#### [Complete the following]
• A. According to the Metamath page on theorem bj-ax6e, which reference is cited for step 7 of the proof?
• B. Decide whether each of these statements agrees with the Metamath page on theorem bj-ax6e, answering yes or no and quoting the deciding words for each: (i) the theorem was contributed in December 2020; (ii) new usage of the theorem is encouraged; (iii) ax-6 is used only via its principal instance.

Metamath Proof Explorer

Theorem bj-ax6e

Description: Proof of ax6e (hence ax6 ) from Tarski's system, ax-c9 , ax-c16 . Remark: ax-6 is used only via its principal (unbundled) instance ax6v . (Contributed by BJ, 22-Dec-2020) (Proof modification is discouraged.) (New usage is discouraged.)

		Ref	Expression
	Assertion	bj-ax6e	$⊢ \exists x x = y$

Proof

Step	Hyp	Ref	Expression
1		19.2	$⊢ \forall x x = y \to \exists x x = y$
2	1	a1d	$⊢ \forall x x = y \to (y = z \to \exists x x = y)$
3		bj-ax6elem1	$⊢ \neg \forall x x = y \to (y = z \to \forall x y = z)$
4		bj-ax6elem2	$⊢ \forall x y = z \to \exists x x = y$
5	3 4	syl6	$⊢ \neg \forall x x = y \to (y = z \to \exists x x = y)$
6	2 5	pm2.61i	$⊢ y = z \to \exists x x = y$
7		ax6evr	$⊢ \exists z y = z$
8	6 7	exlimiiv	$⊢ \exists x x = y$

#### [Data provided]
formula & case & method & remark & result \\
\hline
OSG network (SiCOH) of composition Si$_{27}$C$_{18}$O$_{45}$H$_{54}$ with 1.5 silicon atoms per CH3 group & reaction Si-O + HCl → Si-Cl + H-O of one molecule with one Si-O bond, at one 1.63 Å bond picked for a low transition state, with the attacked Si bonded to 3 O and 1 C, and the leaving O to 2 Si at an angle of 140° to the bond, in the product & r2SCAN+rVV10 & the glass is a bond-switching model & partial charge of the attacked silicon from Bader analysis 3.07 e; Bader charge on the leaving O atom -1.46 e; partial charge (Bader) on the molecule's Cl -0.77 e; QTAIM charge of the transferred H atom 0.64 e \\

#### [Responses for each task]
• A. ax6evr

• B.
(i) Yes: "Contributed by BJ, 22-Dec-2020".
(ii) No: "New usage is discouraged."
(iii) Yes: "ax-6 is used only via its principal (unbundled) instance ax6v".